UNITED STATES

SECURITIES AND EXCHANGE COMMISSION

WASHINGTON, DC 20549

 

 

 

 
FORM 8-K

 

CURRENT REPORT

 

PURSUANT TO SECTION 13 OR 15(d) OF THE

SECURITIES EXCHANGE ACT OF 1934

 

Date of Report (Date of earliest event reported) June 12, 2012 (June 6, 2012)

 

AMERICAN REALTY CAPITAL TRUST, INC.

(Exact name of Registrant as specified in its charter)

 

 

Maryland

001-35439

71-1036989

(State or other jurisdiction of

incorporation or organization)

(Commission File Number) (I.R.S. Employer Identification No.)

 

 

 

405 Park Avenue
New York, New York 10022
(Address, including zip code, of principal executive offices)
 
(212) 415-6500
Registrant’s telephone number, including area code: 

 

 

 

Check the appropriate box below if the Form 8-K filing is intended to simultaneously satisfy the filing obligation of the registrant under any of the following provisions:

o  Written communications pursuant to Rule 425 under the Securities Act (17 CFR 230.425)

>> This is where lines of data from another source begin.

{"formula": "Co1 Ta1", "sg": "Pm-3m", "xc": "MS1", "remark": "not the ground state", "volume per atom [Å³ per atom]": 14.3}
{"formula": "F8 Nb1 Tl1", "sg": "Amm2", "xc": "GW (G₀W₀@HSE06)", "calculated energy band gap [eV]": 4.67}
{"formula": "O2 Sn1", "sg": "Fd-3m", "case": "-3.6% [110] uniaxial strain, lateral dimensions fixed", "xc": "r2SCAN meta-GGA", "E_strained − E_unstrained [meV atom⁻¹]": 12.67, "uniaxial tensile stress (negative in compression) [GPa]": -7.267}
{"formula": "Co3 Mo4 Rh8 Ru1", "sg": "Cm", "xc": "MACE-MPA-0 (machine-learned potential)", "G_Hill [GPa]": 141.6, "Young's modulus (Voigt–Reuss–Hill average) [GPa]": 364.1, "VRH Poisson's ratio": 0.286, "polycrystalline P-wave velocity [km/s]": 6.494, "polycrystalline shear wave velocity [km/s]": 3.556, "θ_D from the mean sound velocity [K]": 492.6}
{"formula": "Al5 Cr2 Cu4 In3", "sg": "C2", "xc": "DFT (PBEsol)", "volume per atom [Å³ per atom]": 16.2}
{"formula": "Ag1 Ca1 Cl6", "sg": "R-3m", "xc": "DFT-LDA", "remark": "without LO-TO splitting", "highest phonon wavenumber at q = 0 (without LO–TO splitting) [cm⁻¹]": 304}
{"formula": "Al7 Nb2 Ni2 Ta1", "sg": "Cm", "case": "under uniaxial strain of +3% in the [010] direction", "xc": "r2SCAN meta-GGA", "volume per atom [Å³ per atom]": 15.2}
{"formula": "Pt2 S1 Se7 Ta2", "sg": "P3m1", "xc": "HSE06+D3(BJ)", "calculated energy band gap [eV]": 0.00}
{"formula": "Pb2Zn3Se5", "sg": "R3m", "case": "at 3 GPa", "xc": "HSE06 hybrid DFT", "calculated E_g (direct) [eV]": 1.541}
{"formula": "Hf1 Nb3 O8", "sg": "R-3m", "xc": "rSCAN", "density of states within about 0.4 eV of the Fermi energy [states/eV per atom]": 0.803}
{"formula": "Ge1 Ir1", "sg": "P63/mmc", "xc": "MACE-MPA-0 (machine-learned potential)", "bulk modulus B_0 [GPa]": 190}
{"formula": "Mn3Al2Ge", "sg": "Cmmm", "xc": "rVV10", "density of states within about 0.2 eV of the Fermi energy [states/eV per atom]": 0.560, "near-E_F spin polarization [%]": -39.76, "largest single-site spin moment (m_max) [μB]": 2.235, "MAE (positive for easy axis) [meV atom⁻¹]": -0.096, "MAE per unit volume (positive for easy-axis anisotropy) [MJ/m³]": -1.159, "orbital magnetic moment μ_L of the most magnetic species [μB]": 0.022}
{"formula": "Au1 Li2 Sb1", "sg": "F-43m", "case": "+1.5% [110] uniaxial strain, lateral dimensions fixed", "xc": "DFT (PBEsol)", "average distance from each atom to its closest neighbor [Å]": 2.815, "shortest Au nearest-neighbour distance [Å]": 2.811, "largest Au–ligand distance in the first coordination shell [Å]": 2.853}
{"formula": "Ag6SbPSe6", "sg": "R3", "xc": "MS2", "remark": "doubtful: it includes the strain energy of another functional's geometry", "formation enthalpy [eV atom⁻¹]": -0.03}
{"formula": "Fe3 Mn8 Nb1", "sg": "P3m1", "xc": "N12", "calculated energy band gap [eV]": 0.00}
{"formula": "Pd5Li2Sb", "sg": "I4/mmm", "xc": "DFT (PBEsol)", "volume per atom [Å³ per atom]": 14.2}
{"formula": "Cd1 Ge1 Se1", "sg": "P3m1", "xc": "r2SCAN+rVV10", "ρ [g/cm³]": 6.486, "average distance from each atom to its closest neighbor [Å]": 2.771, "cell parameter a [Å]": 3.834, "mean Cd-site bond distance (CN = 6) [Å]": 2.901}
{"formula": "Cr1 Li1 Se2", "sg": "R-3m", "xc": "PET-OMat-S (machine-learned potential)", "G_Hill [GPa]": 33.13, "Young's modulus (Voigt–Reuss–Hill average) [GPa]": 81.36, "stiffness matrix element C11 [GPa]": 109.5, "stiffness matrix element C12 [GPa]": 29.90, "stiffness matrix element C13 [GPa]": 24.18, "stiffness matrix element C33 [GPa]": 79.67}
{"formula": "Al4 As4 Bi3 In3", "sg": "R3m", "case": "constrained to the In3Al4As4Sb3 lattice", "xc": "DFT (PBEsol)", "calculated energy band gap [eV]": 0.00}
{"formula": "Pb5 Se7 Sn1 Zn1", "sg": "R3m", "case": "at 1.5 GPa", "xc": "r2SCAN meta-GGA", "calculated energy band gap [eV]": 0.20}
{"formula": "Au1 I4 Tl1", "sg": "C2/m", "case": "at 2 GPa", "xc": "HSE06 hybrid DFT", "calculated E_g (direct) [eV]": 0.931, "median energy of optical transitions [eV]": 3.400}
{"formula": "Bi4 S3", "sg": "R-3m", "case": "constrained to the Sb4S3 lattice", "xc": "r2SCAN+D3(BJ)", "average distance from each atom to its closest neighbor [Å]": 2.813, "d_avg (Bi site to first-shell neighbours) [Å]": 2.868}
{"formula": "IrNiSi4", "sg": "R-3m", "case": "+1.6% uniaxial strain along [0001]", "xc": "r2SCAN meta-GGA", "cell parameter a [Å]": 3.896, "lattice constant c [Å]": 19.53, "ρ [g/cm³]": 7.050, "average distance from each atom to its closest neighbor [Å]": 2.370, "shortest Si nearest-neighbour distance [Å]": 2.344, "largest Si–ligand distance in the first coordination shell [Å]": 2.739}
{"formula": "RbNaMnF5", "sg": "Pmmm", "xc": "PBEsol+DMFT", "maximum dynamically screened moment of a d shell in the paramagnetic state [μB]": 3.910, "maximum short-time (τ = 0) d-shell moment [μB]": 3.961}
{"formula": "Pb2 S3", "sg": "C2/c", "xc": "r2SCAN meta-GGA", "remark": "doubtful: it includes the strain energy of another functional's geometry", "formation enthalpy [eV atom⁻¹]": -0.46}
{"formula": "B1 Ga2 In1 Sb4", "sg": "R3m", "case": "at 1 GPa", "xc": "r2SCAN meta-GGA", "cell parameter a [Å]": 4.231, "lattice constant c [Å]": 42.07, "ρ [g/cm³]": 5.745, "average distance from each atom to its closest neighbor [Å]": 2.532, "shortest In nearest-neighbour distance [Å]": 2.722, "largest In–ligand distance in the first coordination shell [Å]": 2.791}
{"formula": "Ni1 Ta7", "sg": "I4/mmm", "xc": "r2SCAN meta-GGA", "reflectivity at 589 nm [%]": 63.16, "RI at 193 nm": 1.669, "extinction coefficient k at 193 nm": 2.998}
{"formula": "Ni7Au2", "sg": "P-31m", "xc": "EAM (force field)", "G_Hill [GPa]": 46.09, "Young's modulus (Voigt–Reuss–Hill average) [GPa]": 124.7, "stiffness matrix element C11 [GPa]": 215.1, "stiffness matrix element C12 [GPa]": 111.5, "stiffness matrix element C13 [GPa]": 95.13, "stiffness matrix element C33 [GPa]": 238.1}
{"formula": "In2Te3", "sg": "F-43m", "xc": "rVV10", "formation enthalpy [eV atom⁻¹]": -0.23, "experiment": "In2Te3 (cubic, F-43m): formation enthalpy -191.6 kJ/mol (298 K)"}
{"formula": "As1 B4 P2 Sb1", "sg": "Pm", "case": "under +3% shear between [010] and [001]", "xc": "TASK", "calculated E_g (direct) [eV]": 0.875}
{"formula": "InBN2", "sg": "R3m", "xc": "DFT (PBEsol)", "remark": "doubtful: the cell is unstable against strain in DFT", "stiffness matrix element C11 [GPa]": -87.96, "stiffness matrix element C12 [GPa]": 448.5, "stiffness matrix element C13 [GPa]": 113.4, "stiffness matrix element C33 [GPa]": 543.3, "stiffness matrix element C44 [GPa]": 55.68}
{"formula": "Co7 Ni2 Y3", "sg": "R-3m", "xc": "HSE06 hybrid DFT", "remark": "doubtful", "volume per atom [Å³ per atom]": 15.6}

o  Soliciting material pursuant to Rule 14a-12 under the Exchange Act (17 CFR 240.14a-12)

o  Pre-commencement communications pursuant to Rule 14d-2(b) under the Exchange Act (17 CFR 240.14d-2(b))

o  Pre-commencement communications pursuant to Rule 13e-4(c) under the Exchange Act (17 CFR 240.13e-4(c))

  

 
 

 

Item 5.07.      Submission of Matters to a Vote of Security Holders

 

American Realty Capital Trust, Inc. (the “Company”) held its 2012 Annual Meeting of Stockholders on June 6, 2012. At the annual meeting, the stockholders voted on (i) the election of Nicholas S. Schorsch, William M. Kahane, William G. Stanley, Leslie D. Michelson and Robert H. Burns to the Company’s Board of Directors for one-year terms until the 2013 Annual Meeting of Stockholders and until their respective successor is duly elected and qualified and (ii) a proposal to ratify of the audit committee’s appointment of Grant Thornton LLP as the Company’s independent auditor for 2012.

 

The stockholders elected all five nominees for director and ratified the audit committee’s appointment of Grant Thornton LLP as the Company’s independent auditor for 2012.

 

Additionally, on the agenda for the annual meeting was a proposal to approve certain amendments to the Company’s charter. This proposal requires approval by the affirmative vote of a majority of shares outstanding on the record date for the annual meeting. Based upon the percentage of the total shares of the Company voted with respect to the approval of the amendments to the Company’s charter, the requisite vote was not established at the annual meeting. Since the requisite vote was not established, the board adjourned the meeting to permit additional time to solicit stockholder votes on this proposal and the meeting shall reconvene on June 19, 2012 at 12:30 p.m., at the Company’s offices at 405 Park Avenue, New York, New York 10022, solely with respect to the proposal to amend the Company’s charter as described in the Company’s definitive proxy statement for the annual meeting as filed with the Securities and Exchange Commission on May 21, 2012.

 

The full results of the matters voted on at the annual meeting are set forth below:

 

Proposal No. 1 — Election of Directors:

 

Nominee Votes For Votes Against Votes Withheld Broker Non-Votes
Nicholas S. Schorsch 50,450,129 0 5,872,337 *
William M. Kahane 50,477,671 0 5,844,795  
William G. Stanley 55,906,280 0 416,186  
Leslie D. Michelson 55,908,722 0 413,744  
Robert H. Burns 55,813,328 0 509,138  

*There were a total of 69,950,376 broker non-votes in connection with Proposal No. 1.

 

Proposal No. 2 — Amendments to the Company’s Charter:

 

Based upon the percentage of the Company’s total shares outstanding voted with respect to Proposal No. 2, the requisite vote was not established at the annual meeting. Since the requisite vote was not established, the board adjourned and will reconvene the meeting as described above solely with respect to Proposal No. 2.

 

Proposal No. 3 — Ratification of the Appointment of the Company’s Independent Registered Public Accounting Firm:

 

Votes For Votes Against Abstentions Broker Non-Votes
124,986,894 393,096 892,852 *

* No broker non-votes arose in connection with Proposal No. 3, due to the fact that the matter was considered “routine” under NYSE rules.

 

No other proposals were submitted to a vote of the Company’s stockholders.

 

 
 

SIGNATURES

 

Pursuant to the requirements of the Securities Exchange Act of 1934, the Registrant has duly caused this report to be signed on its behalf by the undersigned, thereunto duly authorized.

 

 

  AMERICAN REALTY CAPITAL TRUST, INC.